In 1888, 34 people gathered at Green’s Store in Deer Isle to found Deer Isle Grange #296.
Over the years, the organization turned in its charter more than once, but reformed again and thrived. Since 1939, the Grange has operated continuously, until this April when its members returned the charter to the state grange organization.
The Deer Isle Grange’s days may be finally over now, said former Grange Master Jan Taylor, who served with the Grange from 1989 and served the last 11 years as Master.
“I wish we could get our charter back and start a good group,” said Taylor. “But I don’t think that will happen.”
Marilyn Sylvester, who has been involved with the Grange for more than 25 years, said it was too difficult to get enough members together for a meeting. A Grange meeting requires seven members. Sylvester said meetings were whittled down to three or four members.
“We had a good time while we were going,” said Taylor. The Grange has been an active part of life on the island for a long time, contributing to the community in a number of ways.
“You wouldn’t have paved roads if it weren’t for the grange,” said Taylor, who noted that Grange members petitioned the communities and state to get roads paved to facilitate getting farm fare to markets.
The Grange, too, was active in the suffrage movement, working to secure the right of women to vote.

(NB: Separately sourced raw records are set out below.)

revPBE+D3(BJ) run on CaSi2Ge2 (P-3m1) finished: average volume per atom = 20 Å³/atom
GGA-PBEsol run on 4H-Ag (P6_3/mmc), -1.5% biaxial strain parallel to (0001) finished: average volume per atom = 16 Å³/atom [measured: unstrained Ag (P63/mmc): volume = 18.04 Å³/atom (diffraction)]
GGA-PBEsol run on TaWMoP3 (tantalum tungsten molybdenum phosphide) (P-6) finished: average volume per atom = 15 Å³/atom
r²SCAN run on HfZrCSi (P4/mmm) finished: average volume per atom = 16 Å³/atom
GGA-PBEsol run on tetragonal PtS, -4.5% biaxial strain parallel to (001) finished: average volume per atom = 17 Å³/atom [measured: unstrained PtS (P42/mmc): volume = 18.36 Å³/atom (diffraction)]
MACE-MPA-0 (machine-learned potential) run on NaNGeO (R3m) finished: average volume per atom = 21 Å³/atom
rSCAN run on Be2C (Fm-3m) finished: average volume per atom = 7 Å³/atom [measured: volume = 6.77 Å³/atom (diffraction)]
PBE+D3(BJ) run on zinc-blende AlP (F-43m) finished: average volume per atom = 20 Å³/atom
MACE-MPA-0 (machine-learned potential) run on TlYS2 (R-3m) finished: average volume per atom = 27 Å³/atom
DFT-LDA run on delta-TiH2, -1.5% biaxial strain parallel to (001) finished: average volume per atom = 7 Å³/atom [measured: unstrained TiH2 (Fm-3m): volume = 7.42 Å³/atom (diffraction)]
DFT-LDA run on D022 VAl3 (I4/mmm) finished: average volume per atom = 14 Å³/atom
revPBE run on δ′-NbN (P6_3/mmc), at p = 4 GPa finished: average volume per atom = 11 Å³/atom [measured: NbN (P63/mmc) at ambient pressure: volume = 10.55 Å³/atom (diffraction)]
LAK run on half-Heusler LuPdSb finished: average volume per atom = 24 Å³/atom
DFT-LDA run on fluorite-type SrBr2 finished: average volume per atom = 31 Å³/atom [measured: SrBr2 (P4/n): volume = 32.08 Å³/atom (diffraction)]
GGA-PBEsol run on NaCl-type BaO, at p = 6 GPa finished: average volume per atom = 19 Å³/atom
MEAM (force field) run on hcp Mg finished: average volume per atom = 23 Å³/atom [measured: volume = 23.24 Å³/atom (diffraction)]
r²SCAN run on C54 TiSi2 (Fddd), -1% biaxial strain parallel to (001) finished: average volume per atom = 14 Å³/atom [measured: unstrained TiSi2 (Fddd): volume = 14.14 Å³/atom (diffraction)]
PET-MAD-S 1.6 (machine-learned potential) run on AlBNP (P3m1), +0.8% biaxial strain parallel to (0001) finished: average volume per atom = 12 Å³/atom
GGA-PBEsol run on TiAlN2 (P4/nmm) finished: average volume per atom = 9 Å³/atom
GGA-PBEsol run on ordered YCd0.75Hg0.25 (Im-3m) finished: average volume per atom = 25 Å³/atom
rev-vdW-DF2 run on hexagonal CdTe, at p = 4.5 GPa finished: average volume per atom = 33 Å³/atom [measured: CdTe (F-43m) at ambient pressure: volume = 34.01 Å³/atom (diffraction)]
GGA-PBE run on Mg-Be compound MgBe7 (P-6m2) finished: average volume per atom = 10 Å³/atom
GGA-PBEsol run on Cu3SbTe4 (P-43m) finished: average volume per atom = 24 Å³/atom
DFT-LDA run on Rh-Cu-Al compound RhCuAl2 (P4/mmm) finished: average volume per atom = 13 Å³/atom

DFT results

crystal; space group; system; method; remark; D(E) averaged from about 0.4 eV below to about 0.4 eV above E_F [states/eV per atom]
monoclinic NiVTe4; P2_1/m; -; PBEsol; -; 0.608
MnP-type PtSi; -; -; PBE; -; 0.243
hexagonal W3NbS8; P-6m2; -1.5% biaxial strain in the (0001) plane; PBE; doubtful; 0.187
trigonal ZrTa2C3; P-3m1; +3.6% biaxial strain in the (0001) plane; LAK; -; 0.259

First-principles data

We ran HSE06+D3 on Tl2PdSe2 [Pbam] and found that its net magnetic moment μ is 0.0 μB/atom.
We ran r²SCAN on TiCoGa5 [P4/nmm] (remark: the magnetic order is undecided) and found that its net magnetic moment μ is 0.0 μB/atom.
When Ba2Pd2H [Amm2] is calculated with r²SCAN, the net magnetic moment μ is 0.0 μB/atom.
When DyNiSb2 [P4/nmm] is calculated with r²SCAN (remark: 4f moments left out), the net magnetic moment μ is 0.0 μB/atom.
When Ca2Pd2H [I4/mmm] is calculated with r²SCAN, the net magnetic moment μ is 0.0 μB/atom.
We ran r²SCAN on PrFe4P12 [Im-3] (remark: 4f moments left out) and found that its net magnetic moment μ is 0.0 μB/atom.
We ran r²SCAN on ZrCuAu [I4mm] (remark: the magnetic order is undecided) and found that its net magnetic moment μ is 0.1 μB/atom.
We ran r²SCAN on CaIr2Si2 [I4/mmm] and found that its net magnetic moment μ is 0.0 μB/atom.
We ran BEEF-vdW on CaTbAl4 [P-3m1] (remark: 4f moments left out) and found that its net magnetic moment μ is 0.0 μB/atom.
We ran r²SCAN on CaMgSi2O6 [P-1] and found that its net magnetic moment μ is 0.0 μB/atom.
When ordered Ba0.5Ca0.5O [P6_3mc] is calculated with r²SCAN, the net magnetic moment μ is 0.0 μB/atom.
When K3GaV2O8 [P-3m1] is calculated with r²SCAN, the net magnetic moment μ is 0.0 μB/atom.
We ran r²SCAN on AcOBr [P4/nmm] and found that its net magnetic moment μ is 0.0 μB/atom.
When orthorhombic perovskite NaPaO3 is calculated with r²SCAN, the net magnetic moment μ is 0.0 μB/atom.
When K2C2 [Immm] is calculated with r2SCAN+rVV10, the net magnetic moment μ is 0.0 μB/atom.
When tetragonal SnP is calculated with r2SCAN+rVV10, the net magnetic moment μ is 0.0 μB/atom.
When BaPd4Cd [Cmmm] is calculated with r²SCAN, the net magnetic moment μ is 0.0 μB/atom.
When Ru2FeSn [Fm-3m] is calculated with r²SCAN, the net magnetic moment μ is 1.1 μB/atom. Measurements on it find a saturation moment per atom of 0.825 μB (Heusler, 77 K, in a field of 7 kOe).
We ran r²SCAN on Tl2SiF6 [Fm-3m] and found that its net magnetic moment μ is 0.0 μB/atom.
When Cs2Li3YO4 [Ibam] is calculated with GGA-PBE, the net magnetic moment μ is 0.0 μB/atom.
When Ca2Th3 [P-3m1] is calculated with r2SCAN+rVV10 (remark: the magnetic order is undecided), the net magnetic moment μ is 0.1 μB/atom.
When CoSn17Se35Br [Cm] is calculated with r2SCAN+rVV10, the net magnetic moment μ is 0.0 μB/atom.
We ran r²SCAN on LaRuGe [P4/nmm] and found that its net magnetic moment μ is 0.0 μB/atom.
When chalcopyrite CaGeN2 is calculated with r²SCAN, the net magnetic moment μ is 0.0 μB/atom.
When Pd5CdSe [P4/mmm] is calculated with r²SCAN, the net magnetic moment μ is 0.0 μB/atom.
We ran r²SCAN on Y2Bi4O9 [C222] and found that its net magnetic moment μ is 0.0 μB/atom.
We ran r2SCAN+rVV10 on RaAuAs [Cmcm] and found that its net magnetic moment μ is 0.0 μB/atom.
When CsZrSnF7 [P-1] is calculated with r²SCAN, the net magnetic moment μ is 0.0 μB/atom.
We ran r2SCAN+D4 on 1T-HfS2 [P-3m1] and found that its net magnetic moment μ is 0.0 μB/atom.
We ran BEEF-vdW on ordered Cs0.5Rb0.5F [P4/mmm] and found that its net magnetic moment μ is 0.0 μB/atom.
When YOBr [P4/nmm] is calculated with r2SCAN+D4, the net magnetic moment μ is 0.0 μB/atom.
We ran r²SCAN on Zr2Ga3Sb [Pmma] and found that its net magnetic moment μ is 0.0 μB/atom.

Crystal; Symmetry; System; Method; Remark; Result
VW2Si6; I4/mmm; -; optB88-vdW; -; electronic density of states near the Fermi level (within about 0.2 eV) 0.272 states/eV per atom
Sc2NbB6; P6/mmm; -; DFT (r2SCAN); -; electronic density of states near the Fermi level (within about 0.4 eV) 0.178 states/eV per atom
SrPtPoO6; P312; -; r2SCAN+D3(BJ); doubtful; harmonic mean of the directional hole effective masses 1.766 m₀
HgGaTeI; P3m1; -; optB88-vdW; -; effective mass of electrons 0.12 m₀
Pt8Te; I4/mmm; (001) surface, 7.9 Å film; hybrid DFT (HSE06); -; work function Φ 5.40 eV
Ag9Cu; P4/mmm; (110) slab, t_film = 4.1 Å; DFT (r2SCAN); -; work function Φ 4.43 eV
Pt3TeS3Se2; P3m1; neutral F interstitial, 36-atom supercell, referenced to the pure elements; SevenNet-0 (machine-learned potential); doubtful: it includes the strain energy of another functional's geometry; energy of formation -0.80 eV
Ba2SrSn2Sb4; C2/m; -; PET-OMat-S (machine-learned potential); without LO-TO splitting; highest phonon wavenumber at q = 0 (without LO–TO splitting) 126 cm-1
CaZn2Sb2; Amm2; (110) surface, 12.2 Å film; hybrid DFT (HSE06); doubtful: the cells may differ in a second way, such as a distortion that only some of them made, so their differences needn't come from the stated change; conduction band minimum below the vacuum level 3.54 eV
NiAu3; P4/mmm; Ag substituting for Au (next to 12 Au), 1 in 24; DFT (LDA); -; electronic density of states near the Fermi level (within about 0.4 eV) 0.930 states/eV per atom
V4Fe5Ga; P4/mmm; (110) slab, t_film = 8.0 Å; DFT (r2SCAN); doubtful; net spin moment 0.42 Bohr magnetons per atom
Ta; Im-3m; -; rev-vdW-DF2; -; electronic density of states near the Fermi level (within about 0.4 eV) 1.312 states/eV per atom
Ba2Ag3ZnAl4; P-4m2; neutral Al vacancy (site 2 of 3), 40-atom supercell, referenced to the pure elements; r2SCAN+SOC; -; energy of formation 0.78 eV
V3RhPt4; Amm2; -; DFT-PBEsol; -; atomic volume 13.9 Å³ per atom
MoPt2; Cmcm; Pb atom occupying a Mo lattice site, on 1 of 12 sublattice sites; DFT-PBEsol; -; ΔE_sub 2.44 eV
ZrAu2Ga; Fm-3m; Cd atom occupying an Au lattice site, on 1 of 16 sublattice sites; TM; -; electronic density of states near the Fermi level (within about 0.4 eV) 0.388 states/eV per atom
Al4PAs2Sb; Amm2; -; HISS+SOC; -; "computed largest energy gap near the Fermi level 1.510 eV; computed electronic gap between occupied and empty levels 1.510 eV"
Ga2TeS; P-3m1; -; r2SCAN+D3(BJ); -; harmonic mean of the directional hole effective masses 0.371 m₀
Ti4Ru5Sn; P4/mmm; (110) slab, t_film = 8.7 Å; DFT-PBEsol; -; γ_surf 2.39 J m-2
HfRhPtIn; -; film with its surfaces parallel to the (100) planes, thickness ~8 Å, Pb replacing the outermost In atoms; mBEEF; -; work function Φ 4.37 eV
Ag2GeSbS4; Pmn21; (010) surface, 12.0 Å film; DFT (LDA); -; electronic density of states near the Fermi level (within about 0.2 eV) 0.149 states/eV per atom
Cu2Ti3CrS8; R-3m; N atom occupying a S lattice site (next to 1 Cu and 3 Ti), on 1 of 16 sublattice sites; DFT-PBEsol; not the ground state; ΔE_sub 0.61 eV
Cs4HF2Br; Pmmm; -; PET-MAD-S 1.6 (machine-learned potential); doubtful: the cell and its end members may not have kept one structure; ΔE_mix vs. Pmmm Cs4H3Br and Pmmm Cs4F3Br 18.11 meV per atom
Ag3Cu; P4/nmm; (100) slab, t_film = 5.7 Å; DFT (LDA); -; work function Φ 4.46 eV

Computed values

With PET-OMAD-S (machine-learned potential), we obtain for Sr5Bi3 (space group P63/mcm) (+2.25% [1-100] uniaxial strain, lateral dimensions fixed) a ΔE vs. the undeformed cell of 3.717 meV per atom and a uniaxial stress (+ tensile, − compressive) of 1.358 GPa.

Calculations on ZnAl2SnO6 (space group P-3m1) (biaxial ε∥ = -1%, (0001) plane) with PBE+D3(BJ) yield a ΔE vs. the undeformed cell of 2.331 meV per atom and a mean biaxial stress (tension positive) of -3.256 GPa.

Calculations on C11b tungsten disilicide (biaxial ε∥ = -0.5%, (100) plane) with MACE-MPA-0 (machine-learned potential) yield a ΔE vs. the undeformed cell of 1.376 meV per atom and a mean biaxial stress (tension positive) of -3.265 GPa.

With GGA-PBE, we obtain for ordered Al0.125In0.125Ga0.75Sb (space group F-43m) (biaxial ε∥ = +3%, (110) plane) a ΔE vs. the undeformed cell of 15.10 meV per atom and a mean biaxial stress (tension positive) of 2.548 GPa.

Calculations on nickel subsulfide (space group R32) (biaxial ε∥ = -3%, (0001) plane) with MACE-MPA-0 (machine-learned potential) yield a ΔE vs. the undeformed cell of 17.48 meV per atom and a mean biaxial stress (tension positive) of -7.398 GPa.

With PET-OMat-S (machine-learned potential), we obtain for CoNi2Si6 (space group P-3m1) (biaxial ε∥ = -3%, (0001) plane) a ΔE vs. the undeformed cell of 17.91 meV per atom and a mean biaxial stress (tension positive) of -7.845 GPa.

Calculations on fluorite-type cobalt disilicide (space group Fm-3m) ([110] axis strained uniaxially by +3%) with MACE-MPA-0 (machine-learned potential) yield a ΔE vs. the undeformed cell of 7.146 meV per atom and a uniaxial stress (+ tensile, − compressive) of 5.884 GPa.

Calculations on CoNi2Sn6 (space group I4/mmm) (-2.4% equibiaxial strain in (001), other strain components zero) with GGA-PBEsol (remark: doubtful) yield a ΔE vs. the undeformed cell of 18.06 meV per atom.

Calculations on MnFePtNi (space group Pmmm) (biaxial ε∥ = +1.6%, (010) plane) with SevenNet-l3i5 (machine-learned potential) yield a ΔE vs. the undeformed cell of 3.943 meV per atom and a mean biaxial stress (tension positive) of 3.015 GPa.

With GGA-PBEsol, we obtain for Ti2Si3C5 (space group P3m1) ([0001] axis strained uniaxially by -0.5%) a ΔE vs. the undeformed cell of 0.284 meV per atom and a uniaxial stress (+ tensile, − compressive) of -1.496 GPa.

Calculations on a freestanding sheet of GeSb2SeTe3 (uniaxially strained by -1% along a shortest lattice vector) with GGA-PBEsol yield a ΔE vs. the undeformed cell of 0.761 meV per atom and a 2D uniaxial stress σ (positive in tension) of -0.980 N/m.

Calculations on MoNbTi2O8 (space group C2/m) (-3% equibiaxial strain in (010), other strain components zero) with SevenNet-0 (machine-learned potential) yield a ΔE vs. the undeformed cell of 28.66 meV per atom and a mean biaxial stress (tension positive) of -13.41 GPa.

More recently, the Grange has worked to support education through scholarships, did community projects at the Island Nursing Home and supported charities such as the Island Food Pantry and Ronald McDonald House.
The Grange sold its building more than a year ago to the Island Men’s Group, a Christian men’s group. Sylvester said it was written into the sale that the Grange could reconvene in the space if it wanted to.
Some members are joining other granges, such as the Halcyon Grange in North Blue Hill, or Arbutus Grange in Surry.